Prompt> Work out the number of lines in the records that include the word "hexagonal"; reply with that number alone.

Start of Given records

{"formula": "rhombohedral CO₂", "sg": "R3̄c, #167", "case": "under an applied pressure of 2 GPa", "xc": "HSE06+D3", "calculated smallest direct gap [eV]": 8.669}
{"formula": "trigonal HgMg₃S₃Te", "sg": "P3m1, #156", "xc": "TASK", "calculated smallest direct gap [eV]": 1.024}
{"formula": "CsRbK2Pt2Te4", "sg": "C2", "case": "+1% biaxial strain in the (010) plane, other dimensions held", "xc": "DD-r²SCANH+SOC", "calculated smallest direct gap [eV]": 2.267}
{"formula": "hexagonal lithium tantalum telluride (LiTaTe₂)", "sg": "P6₃/mmc, #194", "xc": "DFT-PBEsol", "calculated smallest direct gap [eV]": 1.006}
{"formula": "hexagonal ordered Si₀.₅Sn₀.₅", "sg": "P6₃mc, #186", "xc": "MS2", "calculated smallest direct gap [eV]": 0.817}
{"formula": "trigonal magnesium cadmium zinc selenide (MgCdZn₄Se₆)", "sg": "P3m1, #156", "xc": "TASK", "calculated smallest direct gap [eV]": 2.458}
{"formula": "Y3InS6", "sg": "Cmc21", "case": "-2.25% uniaxial strain along [100], other dimensions held", "xc": "DFT-r2SCAN", "calculated smallest direct gap [eV]": 2.513}
{"formula": "InCu3Se2", "sg": "C2/m", "xc": "GW (G0W0 from r²SCAN)", "calculated smallest direct gap [eV]": 0.514}
{"formula": "RbPbRhF6", "sg": "F-43m", "case": "on the lattice of RbBaRhF6", "xc": "GW (G0W0 from r²SCAN)", "calculated smallest direct gap [eV]": 3.970}
{"formula": "AlGeTe3", "sg": "P-31m", "xc": "B3PW91", "calculated smallest direct gap [eV]": 2.183}
{"formula": "Ba3AsClBr2", "sg": "P4/mmm", "case": "on the lattice of Sr3AsClBr2", "xc": "TM", "calculated smallest direct gap [eV]": 0.386}
{"formula": "tetragonal BaSrTi₂Sn₄O₁₂", "sg": "I4mm, #107", "xc": "M06-2X", "calculated smallest direct gap [eV]": 6.530}
{"formula": "monoclinic C₃H₆NSb", "sg": "C2/c, #15", "case": "under an applied pressure of 4 GPa", "xc": "DD-RSH-CAM", "calculated smallest direct gap [eV]": 5.063}
{"formula": "monoclinic Sc₃AsS₃", "sg": "Cm, #8", "xc": "DFT-HSE06", "calculated smallest direct gap [eV]": 2.922, "median energy of the optical transitions [eV]": 5.925}
{"formula": "tetragonal ytterbium bismuth oxide (YbBiO₄)", "sg": "I4₁/amd, #141", "xc": "HLE17", "remark": "4f levels left out", "calculated smallest direct gap [eV]": 1.384}
{"formula": "monoclinic MgGeN₂", "sg": "Cm, #8", "experiment": "MgGeN2 (Pna21): band gap 4.28 eV (film, optical transmittance)", "xc": "DFT-HSE06", "calculated smallest direct gap [eV]": 2.802}
{"formula": "monoclinic Ge₂Mg₂S₃Te", "sg": "Cm, #8", "xc": "GAM", "calculated smallest direct gap [eV]": 1.284}
{"formula": "AuAlTiSe4", "sg": "I-4", "case": "on the lattice of AgAlTiSe4", "xc": "CAM-B3LYP", "calculated smallest direct gap [eV]": 4.656, "median energy of the optical transitions [eV]": 7.626}
{"formula": "BrI", "sg": "Cmcm", "case": "started as Cmcm", "xc": "HSE06+D3(BJ)", "calculated smallest direct gap [eV]": 2.207}
{"formula": "orthorhombic Mg₂TiSiN₄", "sg": "Pmn2₁, #31", "case": "(001)-plane biaxial strain: +1.5%", "xc": "TASK", "calculated smallest direct gap [eV]": 3.904}
{"formula": "monoclinic W₃Se₃S₂Te", "sg": "Cm, #8", "xc": "rev-vdW-DF2", "calculated smallest direct gap [eV]": 1.206}
{"formula": "monoclinic C₄H₇BrINTe₂", "sg": "Cc, #9", "case": "under an applied pressure of 3 GPa", "xc": "DFT-PBEsol", "calculated smallest direct gap [eV]": 1.463}
{"formula": "RbMgNaTe2", "sg": "I-4m2", "xc": "DD-RSH-CAM", "calculated smallest direct gap [eV]": 3.123}
{"formula": "monoclinic LiH₃O₂", "sg": "C2/m, #12", "xc": "r²SCANh", "calculated smallest direct gap [eV]": 6.697}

End of Given records

Task result> 2